• [WHAT YOU ARE ASKED TO DO]: Please output each line of the data exactly as it appears.
[SUPPLIED INFORMATION Boundary: Start]
Crystal record: TaW2Mo3 (P4/mmm)

The starting structure is a calculated one from the Alexandria database (agm005630608).

r2SCAN: meta-GGA DFT (our DFT code), gave the structure
HSE06: hybrid DFT (our DFT code), relaxed for itself

Computing times, on virtual CPUs of a shared AMD EPYC server
Method | k-points | One run
r2SCAN (our DFT code) | 12×12×4 | 49 s on 1 CPU
TPSS (VASP) | 12×12×4 | not given
MS-B86bl (VASP) | 12×12×4 | not given
HSE06 (our DFT code) | 10×10×3 | 42 s on 4 CPUs
One run is the wall time to compute the 6-atom cell from scratch, at fixed geometry with those k-points, plus any analysis of its bands, orbitals and charges, which differs between methods.

The plasma energy is the unscreened one, from the bands' slopes on the Fermi surface, which was sampled on a fine grid of its own, and not on the k-mesh. It is not the plasmon's energy, which is shifted by transitions between bands. Among metals that have been measured, Drude fits to optical data mostly come within 10% of such values for simple and noble metals. They are up to about 40% lower for transition metals and their compounds, and lower still for strongly correlated ones. The mean over directions is a root mean square. Spin-orbit coupling can matter with Ta and W: in tests on metals with 5d elements, it lowered the plasma energy by 5% typically and 17% at most. The resistivity is only the part that phonons cause in a perfect, ordered crystal, by the Boltzmann equation with harmonic phonons and no thermal expansion. In tests, half of 74 compounds measured 1.1 to 2 times r2SCAN's value, or 1.2 to 2.1 times PBEsol's, in part from their defects. A quarter measured more, carbides often several times as much, and a few about a third less than was computed. Spin-orbit coupling is left out, and can matter with Ta or W: in tests with Ta, W, Re, Ir and Pt, leaving it out put the resistivity 4 to 36% low. The mean over directions is the inverse of the mean conductivity, and is near a polycrystal's value. HSE06 tends to make a metal's bands too wide and its moments too large, so a GGA is often nearer to measurement.

The crystal is tetragonal (P4/mmm). Its primitive cell in extended XYZ format, in Å:
6
Lattice="3.1752 0 0 0 3.1752 0 0 0 9.5528" pbc="T T T"
Mo 1.588 1.588 4.776
Mo 1.588 1.588 1.64
Mo 1.588 1.588 7.912
Ta 0 0 0
W 0 0 3.194
W 0 0 6.359

At 0 K, r2SCAN finds no imaginary vibration in a supercell of 192 atoms.

Formation energy (eV/atom): r2SCAN gives −0.102, HSE06 gives −0.114
Volume per atom (Å³): r2SCAN gives 16.05, HSE06 gives 15.91
Resistivity from phonons at 300 K (mean over directions), in μΩ cm: r2SCAN gives 4.95
Drude plasma energy (mean over directions), in eV: r2SCAN gives 7.00

It has no band gap in r2SCAN. It has none in HSE06 either.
[SUPPLIED INFORMATION Boundary: End]
• [TASK SOLUTION]:
Crystal record: TaW2Mo3 (P4/mmm)

The starting structure is a calculated one from the Alexandria database (agm005630608).

r2SCAN: meta-GGA DFT (our DFT code), gave the structure
HSE06: hybrid DFT (our DFT code), relaxed for itself

Computing times, on virtual CPUs of a shared AMD EPYC server
Method | k-points | One run
r2SCAN (our DFT code) | 12×12×4 | 49 s on 1 CPU
TPSS (VASP) | 12×12×4 | not given
MS-B86bl (VASP) | 12×12×4 | not given
HSE06 (our DFT code) | 10×10×3 | 42 s on 4 CPUs
One run is the wall time to compute the 6-atom cell from scratch, at fixed geometry with those k-points, plus any analysis of its bands, orbitals and charges, which differs between methods.

The plasma energy is the unscreened one, from the bands' slopes on the Fermi surface, which was sampled on a fine grid of its own, and not on the k-mesh. It is not the plasmon's energy, which is shifted by transitions between bands. Among metals that have been measured, Drude fits to optical data mostly come within 10% of such values for simple and noble metals. They are up to about 40% lower for transition metals and their compounds, and lower still for strongly correlated ones. The mean over directions is a root mean square. Spin-orbit coupling can matter with Ta and W: in tests on metals with 5d elements, it lowered the plasma energy by 5% typically and 17% at most. The resistivity is only the part that phonons cause in a perfect, ordered crystal, by the Boltzmann equation with harmonic phonons and no thermal expansion. In tests, half of 74 compounds measured 1.1 to 2 times r2SCAN's value, or 1.2 to 2.1 times PBEsol's, in part from their defects. A quarter measured more, carbides often several times as much, and a few about a third less than was computed. Spin-orbit coupling is left out, and can matter with Ta or W: in tests with Ta, W, Re, Ir and Pt, leaving it out put the resistivity 4 to 36% low. The mean over directions is the inverse of the mean conductivity, and is near a polycrystal's value. HSE06 tends to make a metal's bands too wide and its moments too large, so a GGA is often nearer to measurement.

The crystal is tetragonal (P4/mmm). Its primitive cell in extended XYZ format, in Å:
6
Lattice="3.1752 0 0 0 3.1752 0 0 0 9.5528" pbc="T T T"
Mo 1.588 1.588 4.776
Mo 1.588 1.588 1.64
Mo 1.588 1.588 7.912
Ta 0 0 0
W 0 0 3.194
W 0 0 6.359

At 0 K, r2SCAN finds no imaginary vibration in a supercell of 192 atoms.

Formation energy (eV/atom): r2SCAN gives −0.102, HSE06 gives −0.114
Volume per atom (Å³): r2SCAN gives 16.05, HSE06 gives 15.91
Resistivity from phonons at 300 K (mean over directions), in μΩ cm: r2SCAN gives 4.95
Drude plasma energy (mean over directions), in eV: r2SCAN gives 7.00

It has no band gap in r2SCAN. It has none in HSE06 either.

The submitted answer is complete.